Here are a few tips for driving through flood water.

  1. Go slowly, only a few miles per hour.  Just a few inches of standing water can cause you to loose control or skid. When you drive into a flooded area there’s a strong and sudden braking effect, just like the end of a log flume ride.
  2. At a depth of round 6 inches water reaches the bottom of your vehicle, making control more difficult.  Just 4 inches of moving water can cause problems.  And 12 inches floats and easily moves a car.  Water can interfere with the exhaust, enter the air intake, and short out the ignition or electrical system.  Any of these can leave you stalled and stranded.
  3. Just a little murky water can hide a collapsed roadway or fallen debris.
  4. After driving through water your brakes will be wet and much less effective.
  5. Don’t forget you also need to be alert for fallen trees and other debris, strong winds, landslides, and the onset of hail.

Recovery and Insurance

If your vehicle is flooded or experiences water damage, it may be recoverable if it’s dried out quickly enough.  That’s not just the carpet and seats.  It’s the electrical system, engine compartment, brakes, suspension… the entire vehicle.  Don’t try to start it before drying, as that can lead to further damage.  Your best bet is to have it towed as soon as possible to a body shop for professional care.  If you’ll be filing an insurance claim make lots of photos and notes. You may want to choose one of your insurers preferred body shops.  And call in your claim immediately.
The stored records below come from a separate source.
ML estimates for possibly hypothetical materials (not calculations)

Calculations on Cu(111) on Al-ended Ta2AlC(0001) (211 MAX structure) with ML-r²SCAN+rVV10 (remark: this method failed a lab check) yield a work of separation of 3.60 J/m².
With ML-r²SCAN+rVV10, we obtain for Al(001) in contact with Hf-terminated HfB₂(0001) (remark: this method failed a lab check) a work of separation of 3.95 J/m².
With ML-r²SCAN+rVV10, we obtain for Ag(111) in contact with InTaO₄(−111) (remark: this method failed a lab check) a work of separation of 0.85 J/m².
Calculations on Cr(110) on CoSi(001) (FeSi structure) with ML-r²SCAN+rVV10 (remark: this method failed a lab check) yield a work of separation of 4.06 J/m².
Calculations on Fe(110) in contact with TaN-terminated Ta₂N(11−21) with ML-r²SCAN+rVV10 (remark: this method failed a lab check) yield a work of separation of 4.28 J/m².
With ML-r²SCAN+rVV10, we obtain for Ir(001) in contact with TeO₂(101) (remark: this method failed a lab check) a work of separation of 1.44 J/m².
Calculations on Cu(001) in contact with C49-type TiSi₂(010) with ML-r²SCAN+rVV10 (remark: this method failed a lab check) yield a work of separation of 3.12 J/m².
With ML-r²SCAN+rVV10, we obtain for Fe(110) in contact with IrO₂(110) (remark: this method failed a lab check) a work of separation of 3.59 J/m².
Calculations on Al(111) in contact with Mo₂N(101) with ML-r²SCAN+rVV10 (remark: this method failed a lab check) yield a work of separation of 3.15 J/m².
With ML-r²SCAN+rVV10, we obtain for Al(001) in contact with SrHfO₃(001) (remark: this method failed a lab check) a work of separation of 1.39 J/m².
Calculations on Rh(001) in contact with B-terminated ZrB₂(0001) with ML-r²SCAN+rVV10 (remark: this method failed a lab check) yield a work of separation of 5.79 J/m².
With ML-r²SCAN+rVV10, we obtain for La(001) in contact with C-terminated W₂C(110) (remark: this method failed a lab check) a work of separation of 3.15 J/m².
With ML-r²SCAN+rVV10, we obtain for Ru(0001) on CoSi(001) (FeSi structure) (remark: this method failed a lab check) a work of separation of 4.39 J/m².
Calculations on Ir(111) in contact with corundum-type In₂O₃(11−20) with ML-r²SCAN+rVV10 (remark: this method failed a lab check) yield a work of separation of 1.85 J/m².
Calculations on RuAl(110) in contact with Ca-terminated CaTiO₃(010) with ML-r²SCAN+rVV10 (remark: this method failed a lab check) yield a work of separation of 1.13 J/m².
Calculations on Cd(0001) in contact with VSi-terminated V₃Si(001) with ML-r²SCAN+rVV10 (remark: this method failed a lab check) yield a work of separation of 2.22 J/m².
With ML-r²SCAN+rVV10, we obtain for Pt(111) in contact with MoSi₂(110) (remark: this method failed a lab check) a work of separation of 4.66 J/m².
Calculations on Al3Sc(111) on HfN(001) (rock salt structure) with ML-r²SCAN+rVV10 (remark: this method failed a lab check) yield a work of separation of 2.17 J/m².
Calculations on Ru(0001) in contact with WB(112) with ML-r²SCAN+rVV10 (remark: this method failed a lab check) yield a work of separation of 4.99 J/m².
With ML-r²SCAN+rVV10, we obtain for Pb(001) on N-ended Ta2N(11−21) (ε-Fe2N structure) (remark: this method failed a lab check) a work of separation of 0.94 J/m².
With ML-r²SCAN+rVV10, we obtain for Ba(110) in contact with Ta₂C(0001) (remark: this method failed a lab check) a work of separation of 1.99 J/m².
With ML-r²SCAN+rVV10, we obtain for Ce(001) in contact with Li₂O(111) (remark: this method failed a lab check) a work of separation of 0.62 J/m².
Calculations on Pd(111) in contact with Sr-terminated SrSnO₃(010) with ML-r²SCAN+rVV10 (remark: this method failed a lab check) yield a work of separation of 1.05 J/m².
Calculations on Ti(0001) in contact with Mo₂C(111) with ML-r²SCAN+rVV10 (remark: this method failed a lab check) yield a work of separation of 4.79 J/m².
Calculations on V(110) in contact with bixbyite-type In₂O₃(110) with ML-r²SCAN+rVV10 (remark: this method failed a lab check) yield a work of separation of 3.72 J/m².
Calculations on Pb(001) in contact with Pt₂Si(101) with ML-r²SCAN+rVV10 (remark: this method failed a lab check) yield a work of separation of 1.69 J/m².
With ML-r²SCAN+rVV10, we obtain for Cu(111) in contact with rutile-type TiO₂(100) (remark: this method failed a lab check) a work of separation of 0.72 J/m².
With ML-r²SCAN+rVV10, we obtain for Ga(010) in contact with Ni₂Si(101) (remark: this method failed a lab check) a work of separation of 2.74 J/m².
Calculations on W(110) in contact with CaCO₃(10−14) with ML-r²SCAN+rVV10 (remark: this method failed a lab check) yield a work of separation of 0.85 J/m².
Calculations on Pt(111) in contact with RuB₂(210) with ML-r²SCAN+rVV10 (remark: this method failed a lab check) yield a work of separation of 3.87 J/m².
With ML-r²SCAN+rVV10, we obtain for Mo(110) in contact with VB(111) (remark: this method failed a lab check) a work of separation of 5.39 J/m².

crystal & space group & case & functional & remark & result \\
\hline
CaO2 & P4_2/mnm, #136 & - & ML-DFT (r2SCAN) & - & mean electron effective mass 1.40 electron masses \\
a-Se-Ge-S (24 at.% Ge and 18 at.% S, balance Se) & - & - & ML-DFT (r2SCAN) & a learned potential made the glass & static dielectric constant 7.01 \\
Al0.5625Ga0.4375As/Hg0.0625Zn0.9375Se0.9375Te0.0625 on AlAs0.8125Sb0.1875(001) & - & - & ML-HSE06 + spin-orbit coupling & this method failed a lab check & electron barrier from the first layer into the second -0.44 eV \\
amorphous B74Ti9Si9Al8 oxide & - & - & ML-r2SCAN with HSE06's shift & a learned potential made the glass; this method failed a lab check & predicted Tauc gap 4.97 eV \\
Ni2B deposited on 3C-SiC (001) & - & - & ML-r2SCAN with HSE06 band edges & this method failed a lab check & electron barrier 0.64 eV \\
ordered Mg3Si0.5Ge0.5O5 & R-3m, #166 & - & ML-DFT (r2SCAN) & - & formation energy -2.78 eV per atom \\
ScP2 & P6/mmm & neutral Sc vacancy, Sc-rich & ML-DFT (r2SCAN) & - & formation energy 4.27 eV \\
a-Te-Sb-S (27 at.% Sb and 20 at.% S, balance Te) & - & - & ML-r2SCAN+D3 & a learned potential made the glass & formation energy -0.02 eV/atom \\
NaAlSiO4 & Pna21 & - & ML-DFT (r2SCAN) & - & bulk modulus 56 GPa \\
Ta2AlC deposited on Ge (110) & - & - & ML-DFT (r2SCAN) & - & interface energy 0.66 J/m² \\
As (0001)–TiS3 monolayer interface & - & - & ML-r2SCAN+rVV10 with HSE06 band edges & this method failed a lab check & electron barrier 0.28 eV \\
a-IGTO (Sn:In:Ga = 62:28:10) & - & - & ML-DFT (r2SCAN) & a learned potential made the glass & static dielectric constant 14.8 \\
Zr-Al metallic glass (23 at.% Al, balance Zr) & - & - & ML-DFT (r2SCAN) & a learned potential made the glass; the modulus is about 15% above a fully relaxed glass's & Young's modulus 86 GPa \\
Ta-Ti-Ni metallic glass (38 at.% Ti and 22 at.% Ni, balance Ta) & - & - & ML-DFT (r2SCAN) & a learned potential made the glass & density 10.66 g/cm³ \\
In0.5625Ga0.4375As/In0.1875Ga0.8125As on InP(001) & - & - & ML-HSE06 + spin-orbit coupling & this method failed a lab check & hole barrier from the first layer into the second -0.10 eV \\
amorphous Mo59Pb41 oxide & - & - & ML-r2SCAN+rVV10 & a learned potential made the glass & density 6.34 g/cm³ \\
amorphous Si73W21Zr6 oxynitride with 44% N & - & - & ML-DFT (r2SCAN) & a learned potential made the glass & static dielectric constant 8.5 \\
Pt3Ga5Sc & C2/c, #15 & - & ML-DFT (r2SCAN) & - & predicted band gap 0.00 eV \\
NaAuSe(0 0 1) & C2/m, #12 & - & ML-DFT (r2SCAN) & - & ionization potential 4.62 eV \\
PdSeO4 & C2/c, #15 & F substitutional on O & ML-DD-RSH-CAM & further charges may be stable & transition level above valence band (+1/0) 1.22 eV \\
AlSb0.0625P0.9375/Ga0.6875In0.3125P heterojunction, strained to GaAs (110) & - & - & ML-HSE06 + spin-orbit coupling & this method failed a lab check & hole barrier from the first layer into the second -0.22 eV \\
AgInO2 & R-3m & Cl on O's site & ML-r2SCAN with HSE06 band edges & further charges may be stable & transition level above valence band (+1/0) 1.52 eV \\
NiAl (110) coating on TiO2 (001) (brookite type) & - & - & ML-r2SCAN+rVV10 with HSE06 band edges & - & electron barrier 0.42 eV \\
LiZn (100) [Fd-3m] on top of SrTiN2 (001) [P4/nmm] & - & - & ML-r2SCAN+rVV10 & this method failed a lab check & work of separation 1.08 J/m² \\
Zn (10-10)–Sb2Te3 monolayer interface & - & - & ML-r2SCAN+rVV10 & - & unrelaxed work of separation 0.45 J/m² \\
a-HfSiZrAlON (18.3 at.% Hf, 7.7 at.% Si, 7 at.% Zr, 3.7 at.% Al, 46.9 at.% O and 16.5 at.% N) & - & - & ML-DFT (r2SCAN) & a learned potential made the glass & static dielectric constant 17.6 \\
CaCO3 (10-14) [R-3c]/BaZnF4 (110) [Cmc2_1] interface, coincidence cell 2 & - & - & ML-r2SCAN+rVV10 with HSE06 band edges & - & valence offset (film less substrate) 1.43 eV \\
ordered Ba0.75Ca0.25Al2O4(0001) & P-31m, #162 & - & ML-DFT (r2SCAN) & - & surface energy 1.19 J/m² \\
Sr7V4O17 & R-3m, #166 & - & ML-DFT (r2SCAN) & - & electronic permittivity by r2SCAN 3.47 \\
Ti (0001) [P6_3/mmc]/GaSb (111)B [F-43m], coincidence cell 2 & - & - & ML-r2SCAN+rVV10 with HSE06 band edges & this method failed a lab check & electron barrier 0.63 eV \\
Sb (0001) [R-3m]/SnO2 (110) [P4_2/mnm], coincidence cell 2 & - & - & ML-r2SCAN+rVV10 with HSE06 band edges & this method failed a lab check & electron barrier -0.39 eV \\
Co2Pd3RhO10 & Cm, #8 & - & ML-DFT-PBEsol & - & resistivity at 300 K 70 μΩ cm \\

Values estimated by a neural network for real and hypothetical materials

With ML-r2SCAN, we obtain for the Sc-Al-In-Au compound Sc$_{3}$Al$_{5}$In$_{2}$Au in P$\bar{1}$, no. 2 a free-carrier plasma frequency of 3.6 eV. Calculations on a PdCu$_{3}$(110)/ZnGa$_{2}$O$_{4}$(100) Schottky contact with ML-r2SCAN+rVV10 with HSE06 band edges (remark: this method failed a lab check) yield a Schottky barrier Φ$_{n}$ of 1.0 eV. Calculations on SiO$_{2}$-Al$_{2}$O$_{3}$ glass (molar ratio 95.3:4.7) with ML-r2SCAN (remark: a learned potential made the glass) yield a static relative permittivity ε$_{r}$ of 4.0. Calculations on ZrAs$_{2}$S$_{7}$ in Pa$\bar{3}$, no. 205 with ML-r2SCAN+U yield a bulk modulus K of 24 GPa. With ML-r2SCAN, we obtain for the Sc-In-Ni-Ru compound Sc$_{6}$In$_{4}$Ni$_{5}$Ru$_{6}$ in P$\bar{6}$2m, no. 189 a free-carrier plasma frequency of 2.6 eV. With ML-r2SCAN+rVV10, we obtain for magnesium platinum oxide (Mg$_{2}$PtO$_{4}$) in Imma, no. 74 a conduction-band effective mass of 0.8 m_e. Calculations on the PdBi$_{2}$/ML ZrS$_{2}$ contact with ML-r2SCAN+rVV10 yield a rigid work of separation of 0.5 J/m². With ML-r2SCAN+rVV10, we obtain for S$_{93}$Zr$_{7}$ glass (remark: a learned potential made the glass) a modulus of elasticity in tension of 12 GPa. Calculations on a crystalline W$_{3}$VN$_{4}$/a-Al$_{2}$O$_{3}$ stack with ML-r2SCAN (remark: a learned potential made the glass) yield an unrelaxed work of adhesion of 1.2 J/m². Calculations on NaMg(HgO$_{5}$)(HgO$_{4}$) in P2$_{1}$/m, no. 11 with ML-r2SCAN+U yield a conduction-band effective mass of 7 m_e. Calculations on NaSbO3/KTaO3 on CaSn0.25Ti0.75O3(001) with an ML model of a dielectric-dependent hybrid+SOC (remark: this method failed a lab check) yield a conduction band offset E$_{c}$(KTaO$_{3}$) − E$_{c}$(NaSbO$_{3}$) of 0.8 eV. Calculations on the (211) surface plane of silver vanadium fluoride (AgVF$_{6}$) in P$\bar{1}$, no. 2 (from the bulk band edges) with ML-HSE06 yield an ionization energy of 9.1 eV. Calculations on Sr$_{5}$(AsS$_{4}$)$_{3}$F in P6$_{3}$/m, no. 176 with ML-r2SCAN yield an ε$_{∞}$ of 4.6. Calculations on silver cadmium gallium sulfide (AgCd$_{2}$GaS$_{4}$) in Pmn2$_{1}$, no. 31 with ML-r2SCANh yield a ΔH$_{f}$ of -0.8 eV per atom. With ML-HSE06 on a learned potential's paths, we obtain for Ba migration by the interstitial mechanism in Rb2BaO2 in P21/c (charge: 2, path: the easiest) a diffusion barrier of 0.5 eV. Calculations on titanium dissolved at low concentration in body-centered cubic rhenium with ML-r2SCAN yield a heat of solution with respect to the pure elemental solute of -1.2 eV. Calculations on francium lithium rhodium fluoride (Fr$_{2}$LiRh$_{3}$F$_{12}$) in R$\bar{3}$m, no. 166 with ML-r2SCAN yield a static dielectric constant ε$_{0}$ of 7. Calculations on gallium iron ruthenium oxide (Ga$_{7}$Fe$_{7}$Ru$_{2}$O$_{24}$) in P$\bar{1}$, no. 2 with ML-r2SCAN+U, with HSE06's ε∞ yield a static dielectric constant ε$_{0}$ of 15. With ML-r2SCAN, we obtain for amorphous Pt92Al8 oxide (remark: a learned potential made the glass) a static relative permittivity ε$_{r}$ of 13. Calculations on Se$_{86}$Ge$_{14}$ glass with ML-HSE06 (remark: a learned potential made the glass) yield an estimated E$_{g}$ excluding tail states of 2.3 eV. With ML-r2SCAN, we obtain for amorphous SiO2/HfO2 with an oxide layer of 50% Ac and 50% Mo (remark: a learned potential made the glass; this method failed a lab check; the HfO2 is largely crystalline) a V$_{th}$ shift of -0.46 V. With an ML model of a dielectric-dependent hybrid+SOC, we obtain for LaGa0.75Sc0.25O3/Sr0.5Pb0.5ZrO3 on SrTiO3(001) (remark: this method failed a lab check) a conduction band offset E$_{c}$(Sr$_{0.5}$Pb$_{0.5}$ZrO$_{3}$) − E$_{c}$(LaGa$_{0.75}$Sc$_{0.25}$O$_{3}$) of -1.5 eV. With ML-RPBE, we obtain for the (010) surface plane of Zr-Ga-Ru-Pt compound Zr$_{6}$Ga$_{9}$RuPt$_{2}$ in Fmm2, no. 42 an energy of oxygen adsorption with the revised Perdew–Burke–Ernzerhof (RPBE) functional of -1.5 eV. Calculations on Te$_{55}$Ge$_{32}$Se$_{13}$ glass with ML-r2SCAN (remark: a learned potential made the glass) yield a static relative permittivity ε$_{r}$ of 23. Calculations on the Pd(111)/ML GeSe contact with ML-r2SCAN+rVV10 with HSE06 band edges (remark: this method failed a lab check) yield a Schottky barrier Φ$_{n}$ of 0.9 eV. With ML-r2SCAN+rVV10 with HSE06 band edges, we obtain for monolayer ZrS3 on VTe2 (remark: this method failed a lab check) a Schottky barrier Φ$_{n}$ of 0.3 eV. With ML-HSE06, we obtain for vanadium technetium selenide (VTcSe$_{4}$) in Cm, no. 8 an estimated band gap E$_{g}$ of 0.6 eV. With ML-r2SCAN+rVV10, we obtain for GeO$_{2}$–SiO$_{2}$–Bi$_{2}$O$_{3}$ glass (53.4 mol% GeO$_{2}$, 33 mol% SiO$_{2}$, 13.6 mol% Bi$_{2}$O$_{3}$) (remark: a learned potential made the glass) a modulus of elasticity in tension of 50 GPa. With ML-r2SCAN+rVV10, we obtain for a MoP(0001)/GaAs(110) stack (remark: this method failed a lab check) a work per unit area to separate the interface into two free surfaces of 3.0 J/m². Calculations on BSb3CO4 in P4/ncc with ML-r2SCAN yield a hole eff. mass of 0.8 m_e. Calculations on the Au(001)–WC-terminated W$_{2}$C(110) interface with ML-r2SCAN+rVV10 (remark: this method failed a lab check) yield a reversible work per unit area to separate the interface into two free surfaces of 3.0 J/m². With ML-r2SCAN, we obtain for sodium magnesium molybdenum nitride (Na$_{3}$Mg$_{2}$MoN$_{3}$) in P3m1, no. 156 an average linear thermal expansion coefficient at 300 K of 18 ×10⁻⁶ K⁻¹.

| Formula | Theory | Remark | CBM of the second layer relative to the first layer [eV] |
|---|---|---|---|
| β-Al1.25In0.25Ga0.5O3/β-Al0.25Ga1.75O3 on β-Al0.25In0.25Ga1.5O3(010) | an ML model of a dielectric-dependent hybrid with spin–orbit coupling | this method failed a lab check | -0.5 |
| β-Ga2O3/β-AlInxGa1−xO3 (x = 0.25) heterojunction, strained to β-Al1.25Ga0.75O3 (010) | an ML model of a dielectric-dependent hybrid with spin–orbit coupling | this method failed a lab check | 0.6 |
| β-Al0.25In0.5Ga1.25O3/β-Al1.25In0.5Ga0.25O3 heterojunction, strained to β-Al0.25In0.25Ga1.5O3 (010) | an ML model of a dielectric-dependent hybrid with spin–orbit coupling | this method failed a lab check | 0.7 |
| β-(AlxIn1−x)2O3 (x = 0.75)/β-(AlxGa1−x)2O3 (x = 0.25) heterojunction, strained to β-Ga2O3 (010) | an ML model of a dielectric-dependent hybrid with spin–orbit coupling | this method failed a lab check | -0.3 |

Does Car Insurance Cover Flood Damage?

Standard auto insurance policies (liability and collision) do not cover flood damage.  But comprehensive coverage does. In the Houston area about 85% of private vehicles are insured, but only 3/4 of those included comprehensive (https://www.wired.com/story/harvey-houston-cars-ruined/). If you’re among those, your repair or replacement costs as well as a temporary rental are likely to be covered (minus your deductible).

Is My Car Totaled?

Wired.com also reports that Harvey affected some 1 million cars, and around 3/4 of those were a total loss.  A car is considered totaled if it can’t be safely repaired or repairs are too expensive.  So what’s too expensive?  Most car insurance companies use similar formulas that consider the cost of repairs, the salvage & cash values (based on damage, mileage, and general condition), and the cost of replacement.  In most states a vehicle qualifies for a totaled-vehicle replacement claim if repair costs are 75% of the value. But in Texas that’s 100%. In other words it would have to cost more in repairs than the vehicle is worth. (From http:/www.carinsurance.com/kb/claims-how-do-insurers-determine-to-total-flood-damaged-car.)